__THINGS TO DO__
[a] Using the essay on architecture, form and feeling, give short answers to these:
(i) Which two career changes did the writer entertain in youth?
(ii) Who keeps the writer abreast of the latest in US politics?
(iii) Failed buildings are said to be in proximity to what other kind of failure?
[b] According to the essay on architecture, form and feeling, why do certain structures fall into decline? Explain in one or two sentences, including the cause that the writer rules out.

__TEXT FOR ANALYSIS__
The centre cannot hold
Karamia Müller sees architecture as an ongoing negotiation between form and feeling.
Reader, I have always admired things that hold. That endure. I have created a life out of critiquing things that hold. You start with loving them first. Structures that bear weight, that allow for wide open plains beneath canopies. Beams overhead that reassure one, weirdly, of a god. Order. Gravity. The edges of concrete. Clarity. Rock-steady foundations.
And, reflecting here, I consider how socialised we are — in education, and in the professional and personal realms — to value endurance, clarity and coherence. Despite my career being located in critique, I come to this moment and wonder — despite all the things I have supposedly been able to rationalise and pull apart, to look at from other angles — whether or not I have, in the slow drift of middle age, internalised that logic in myself: keep up to date with endless emails, keep hitting send, keep order, obey gravity, follow the edges of concrete.
This has made me, I suspect, an adequately competent person. I can be middling; it’s giving middle, sort of energy. While, in my youth, I entertained career changes — working in human rights law or as a war journalist — I now find myself living a quiet and designed life. From the outside, it may appear (and apologies for this type of vanity, it will be over soon) as though it has all the parts of someone who has agency, choice and the experiences of an academic thinking critically about the world… and perhaps also, quite tidily, all the markers of good planning. But, lately, I have been reflecting on how you can build something beautiful and, if it doesn’t work, then no amount of beauty can rescue it from becoming a hell. Is this the human experience?
Lately, the hell has been quiet. No alarms. No collapse. Just a thickening of time, of space, of the sense that something is not quite mine. My partner keeps me abreast of the latest in US politics… I have my own edited newsfeed that I follow and, between the two sources, my own temporality remains slow and out of body. I hear the beloved outraged at the latest orders to disestablish education and I sense, perhaps, an undercurrent of disbelief that I am not similarly outraged… and the overwhelming feeling I have is: well, aren’t we living in something that is man-made? There is something exhausting about always being caught in a cycle of disbelief when we have all, in some way, been constructing it.

I respect that there is only so much ‘transformation’ possible in one lifetime but, often, I find myself thinking: if you have built something you planned to be beautiful and it turns out to be a hell, what do we make of the architect?
I think what I’m arriving at is that form doesn’t guarantee feeling: that something can be well designed and still be uninhabitable. That beauty, even when meticulously and, more troublingly, lovingly rendered, does not always equate to care or to a politics of durable care. Lately, I’ve been thinking about failed buildings and the proximity between those and failed democracies — how certain structures fall into decline, not because they were poorly imagined but because they were imagined without enough attention to what people actually need.
And maybe (quietly, quietly) I’ve begun to wonder if I’ve done the same and if I, too, have been designing for a future I no longer recognise. What if the structures I live in — professionally, personally, philosophically — were built to be conceptually beautiful but not to hold?

__DATA PROVIDED__
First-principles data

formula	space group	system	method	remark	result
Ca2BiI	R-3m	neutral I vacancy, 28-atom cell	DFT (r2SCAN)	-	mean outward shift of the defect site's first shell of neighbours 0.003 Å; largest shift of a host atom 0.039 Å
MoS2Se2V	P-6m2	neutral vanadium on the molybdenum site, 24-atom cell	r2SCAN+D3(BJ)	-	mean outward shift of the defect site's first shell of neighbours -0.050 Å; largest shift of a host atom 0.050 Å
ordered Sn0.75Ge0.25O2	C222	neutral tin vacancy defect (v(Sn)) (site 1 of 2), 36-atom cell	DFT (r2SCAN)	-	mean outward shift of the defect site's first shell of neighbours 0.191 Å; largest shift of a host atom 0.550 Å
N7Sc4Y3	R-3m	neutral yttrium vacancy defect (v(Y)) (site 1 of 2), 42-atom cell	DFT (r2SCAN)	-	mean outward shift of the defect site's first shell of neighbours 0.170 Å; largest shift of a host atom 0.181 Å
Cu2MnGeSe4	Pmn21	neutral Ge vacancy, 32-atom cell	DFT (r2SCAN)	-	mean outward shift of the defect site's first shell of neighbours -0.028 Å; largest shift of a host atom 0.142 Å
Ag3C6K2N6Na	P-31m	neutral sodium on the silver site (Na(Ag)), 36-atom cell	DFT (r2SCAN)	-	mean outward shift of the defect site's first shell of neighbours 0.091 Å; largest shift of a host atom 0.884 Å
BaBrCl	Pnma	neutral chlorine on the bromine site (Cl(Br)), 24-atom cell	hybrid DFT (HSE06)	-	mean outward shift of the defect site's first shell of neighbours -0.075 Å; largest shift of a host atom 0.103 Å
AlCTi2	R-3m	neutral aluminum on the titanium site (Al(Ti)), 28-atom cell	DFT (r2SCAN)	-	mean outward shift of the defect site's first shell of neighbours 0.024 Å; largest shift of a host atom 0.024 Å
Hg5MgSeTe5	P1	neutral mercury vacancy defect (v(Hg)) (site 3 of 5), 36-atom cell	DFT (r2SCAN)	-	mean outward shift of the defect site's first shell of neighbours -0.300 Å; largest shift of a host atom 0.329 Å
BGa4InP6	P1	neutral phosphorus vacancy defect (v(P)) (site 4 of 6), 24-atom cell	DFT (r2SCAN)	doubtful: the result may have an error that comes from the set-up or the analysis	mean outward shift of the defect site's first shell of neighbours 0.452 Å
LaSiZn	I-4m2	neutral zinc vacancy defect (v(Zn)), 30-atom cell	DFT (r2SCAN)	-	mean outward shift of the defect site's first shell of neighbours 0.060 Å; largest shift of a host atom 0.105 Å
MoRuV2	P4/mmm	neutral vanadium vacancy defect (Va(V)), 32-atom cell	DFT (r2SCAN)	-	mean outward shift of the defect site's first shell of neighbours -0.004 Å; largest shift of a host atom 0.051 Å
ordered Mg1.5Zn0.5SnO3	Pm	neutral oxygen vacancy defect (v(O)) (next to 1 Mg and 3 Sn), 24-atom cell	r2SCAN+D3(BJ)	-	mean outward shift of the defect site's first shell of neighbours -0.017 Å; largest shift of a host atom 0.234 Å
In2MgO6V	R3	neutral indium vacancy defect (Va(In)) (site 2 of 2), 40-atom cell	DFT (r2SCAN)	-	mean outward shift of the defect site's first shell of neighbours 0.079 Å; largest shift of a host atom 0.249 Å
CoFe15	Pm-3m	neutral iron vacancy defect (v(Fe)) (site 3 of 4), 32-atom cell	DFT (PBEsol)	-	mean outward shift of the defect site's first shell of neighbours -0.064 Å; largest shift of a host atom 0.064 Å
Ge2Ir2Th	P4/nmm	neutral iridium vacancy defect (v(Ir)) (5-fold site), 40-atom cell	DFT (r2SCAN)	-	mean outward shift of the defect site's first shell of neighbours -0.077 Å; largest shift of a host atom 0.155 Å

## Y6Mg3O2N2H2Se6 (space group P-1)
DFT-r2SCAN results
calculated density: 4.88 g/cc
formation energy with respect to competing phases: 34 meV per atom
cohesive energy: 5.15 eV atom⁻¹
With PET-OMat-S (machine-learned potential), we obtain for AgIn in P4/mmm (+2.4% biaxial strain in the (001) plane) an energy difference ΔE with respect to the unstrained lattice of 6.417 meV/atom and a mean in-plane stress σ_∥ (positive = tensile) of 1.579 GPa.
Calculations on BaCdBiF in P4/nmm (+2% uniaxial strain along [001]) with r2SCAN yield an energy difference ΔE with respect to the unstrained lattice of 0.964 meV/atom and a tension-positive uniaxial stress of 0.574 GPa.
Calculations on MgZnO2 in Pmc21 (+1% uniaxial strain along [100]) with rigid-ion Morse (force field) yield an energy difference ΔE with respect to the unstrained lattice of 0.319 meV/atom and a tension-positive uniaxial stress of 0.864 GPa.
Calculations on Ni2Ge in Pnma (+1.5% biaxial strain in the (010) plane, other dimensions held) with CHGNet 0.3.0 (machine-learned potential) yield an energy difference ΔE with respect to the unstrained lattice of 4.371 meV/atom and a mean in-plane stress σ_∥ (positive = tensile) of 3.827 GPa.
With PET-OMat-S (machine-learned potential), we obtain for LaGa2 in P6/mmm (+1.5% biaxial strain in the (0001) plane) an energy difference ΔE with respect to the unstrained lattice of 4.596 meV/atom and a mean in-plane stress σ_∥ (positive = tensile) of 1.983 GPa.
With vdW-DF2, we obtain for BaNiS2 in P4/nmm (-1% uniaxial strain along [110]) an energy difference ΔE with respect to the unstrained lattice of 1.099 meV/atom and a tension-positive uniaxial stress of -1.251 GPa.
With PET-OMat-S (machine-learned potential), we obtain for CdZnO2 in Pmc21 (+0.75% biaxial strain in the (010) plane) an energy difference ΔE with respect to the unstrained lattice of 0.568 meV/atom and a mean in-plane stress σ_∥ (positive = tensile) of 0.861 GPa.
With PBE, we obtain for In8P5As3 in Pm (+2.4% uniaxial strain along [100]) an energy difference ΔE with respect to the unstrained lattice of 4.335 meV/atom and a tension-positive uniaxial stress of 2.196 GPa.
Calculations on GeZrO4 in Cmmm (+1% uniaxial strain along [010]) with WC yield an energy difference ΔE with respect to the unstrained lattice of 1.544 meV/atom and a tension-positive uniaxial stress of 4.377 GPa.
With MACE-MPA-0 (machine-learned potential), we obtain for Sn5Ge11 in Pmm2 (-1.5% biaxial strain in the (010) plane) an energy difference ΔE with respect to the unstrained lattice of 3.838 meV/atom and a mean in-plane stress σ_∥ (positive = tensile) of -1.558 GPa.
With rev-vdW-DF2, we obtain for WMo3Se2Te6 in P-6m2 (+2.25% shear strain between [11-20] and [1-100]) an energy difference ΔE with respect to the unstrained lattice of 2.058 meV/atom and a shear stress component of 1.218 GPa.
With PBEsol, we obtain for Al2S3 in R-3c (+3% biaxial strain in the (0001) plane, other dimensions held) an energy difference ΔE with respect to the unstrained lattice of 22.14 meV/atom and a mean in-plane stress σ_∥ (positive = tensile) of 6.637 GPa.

==

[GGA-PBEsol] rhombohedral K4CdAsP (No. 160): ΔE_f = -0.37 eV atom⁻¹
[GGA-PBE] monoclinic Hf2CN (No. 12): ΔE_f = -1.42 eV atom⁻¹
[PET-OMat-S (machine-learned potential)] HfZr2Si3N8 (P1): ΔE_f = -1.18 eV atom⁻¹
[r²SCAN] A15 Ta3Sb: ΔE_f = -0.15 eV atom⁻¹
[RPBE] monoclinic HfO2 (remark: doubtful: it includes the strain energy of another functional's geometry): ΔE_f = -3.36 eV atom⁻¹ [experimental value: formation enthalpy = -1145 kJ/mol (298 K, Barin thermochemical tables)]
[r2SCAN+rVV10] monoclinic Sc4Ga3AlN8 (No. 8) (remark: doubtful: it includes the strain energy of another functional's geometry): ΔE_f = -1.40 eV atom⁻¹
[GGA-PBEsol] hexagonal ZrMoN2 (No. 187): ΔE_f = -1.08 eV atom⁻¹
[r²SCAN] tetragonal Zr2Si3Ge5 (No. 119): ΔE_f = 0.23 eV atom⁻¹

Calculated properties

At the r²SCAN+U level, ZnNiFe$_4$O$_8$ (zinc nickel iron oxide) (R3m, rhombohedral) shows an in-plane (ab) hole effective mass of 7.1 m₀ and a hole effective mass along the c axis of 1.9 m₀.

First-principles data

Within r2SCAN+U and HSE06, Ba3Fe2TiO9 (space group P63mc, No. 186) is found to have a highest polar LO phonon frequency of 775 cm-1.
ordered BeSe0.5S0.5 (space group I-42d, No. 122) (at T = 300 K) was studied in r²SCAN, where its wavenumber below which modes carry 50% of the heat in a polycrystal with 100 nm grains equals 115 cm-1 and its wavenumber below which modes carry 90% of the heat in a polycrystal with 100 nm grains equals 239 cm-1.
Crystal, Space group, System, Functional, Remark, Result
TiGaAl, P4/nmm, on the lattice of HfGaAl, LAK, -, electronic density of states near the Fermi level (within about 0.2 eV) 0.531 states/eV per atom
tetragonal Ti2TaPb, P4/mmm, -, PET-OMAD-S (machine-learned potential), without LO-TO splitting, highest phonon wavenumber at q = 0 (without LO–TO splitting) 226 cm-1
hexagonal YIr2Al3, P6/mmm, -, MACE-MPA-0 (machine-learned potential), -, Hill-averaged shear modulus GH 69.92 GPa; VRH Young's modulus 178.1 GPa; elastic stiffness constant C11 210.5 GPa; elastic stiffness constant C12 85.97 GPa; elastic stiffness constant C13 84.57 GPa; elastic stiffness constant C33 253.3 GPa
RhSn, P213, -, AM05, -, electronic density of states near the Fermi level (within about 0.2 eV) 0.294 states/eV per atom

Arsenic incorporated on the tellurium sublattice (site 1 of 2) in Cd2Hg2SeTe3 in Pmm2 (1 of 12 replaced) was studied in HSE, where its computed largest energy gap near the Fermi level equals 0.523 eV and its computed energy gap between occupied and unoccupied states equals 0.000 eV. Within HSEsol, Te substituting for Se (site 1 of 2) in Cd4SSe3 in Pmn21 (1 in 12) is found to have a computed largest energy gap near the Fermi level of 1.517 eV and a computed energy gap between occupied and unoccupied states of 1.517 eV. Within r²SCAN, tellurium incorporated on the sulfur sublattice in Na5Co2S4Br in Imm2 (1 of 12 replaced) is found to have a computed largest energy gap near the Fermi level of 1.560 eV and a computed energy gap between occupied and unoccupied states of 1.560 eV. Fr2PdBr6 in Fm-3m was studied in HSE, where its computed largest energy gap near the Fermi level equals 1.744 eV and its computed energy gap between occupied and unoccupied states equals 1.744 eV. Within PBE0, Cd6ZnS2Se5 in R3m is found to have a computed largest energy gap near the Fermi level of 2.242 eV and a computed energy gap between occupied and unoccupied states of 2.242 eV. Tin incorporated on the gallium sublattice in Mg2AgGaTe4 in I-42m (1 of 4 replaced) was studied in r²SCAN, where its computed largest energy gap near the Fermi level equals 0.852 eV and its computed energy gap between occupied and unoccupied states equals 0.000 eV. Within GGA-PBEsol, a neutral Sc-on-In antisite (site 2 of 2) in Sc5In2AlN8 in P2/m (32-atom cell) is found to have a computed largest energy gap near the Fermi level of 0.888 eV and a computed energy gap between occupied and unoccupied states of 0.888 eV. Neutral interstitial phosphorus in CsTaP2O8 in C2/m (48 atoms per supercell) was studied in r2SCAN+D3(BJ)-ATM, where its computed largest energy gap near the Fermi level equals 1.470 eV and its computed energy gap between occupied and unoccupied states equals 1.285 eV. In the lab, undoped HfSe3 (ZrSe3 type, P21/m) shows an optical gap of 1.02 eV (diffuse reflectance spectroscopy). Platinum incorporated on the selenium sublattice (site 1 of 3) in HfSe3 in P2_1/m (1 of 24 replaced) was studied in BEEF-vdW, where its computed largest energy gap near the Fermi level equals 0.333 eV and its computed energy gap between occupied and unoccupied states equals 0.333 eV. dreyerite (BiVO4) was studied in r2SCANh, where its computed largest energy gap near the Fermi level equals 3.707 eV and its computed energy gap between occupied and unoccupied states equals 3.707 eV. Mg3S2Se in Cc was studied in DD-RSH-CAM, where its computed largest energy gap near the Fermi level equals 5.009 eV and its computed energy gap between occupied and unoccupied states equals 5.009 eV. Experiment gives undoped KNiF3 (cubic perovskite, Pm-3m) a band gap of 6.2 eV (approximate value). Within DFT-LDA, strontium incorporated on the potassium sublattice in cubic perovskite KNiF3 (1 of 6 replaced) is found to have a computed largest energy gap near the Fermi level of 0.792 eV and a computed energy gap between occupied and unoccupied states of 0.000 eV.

__OUTPUTS IN ORDER__
[a]
(i) Working in human rights law or as a war journalist.
(ii) The writer's partner.
(iii) Failed democracies.

[b] Certain structures fall into decline because they were imagined without enough attention to what people actually need. The writer rules out the idea that they were poorly imagined.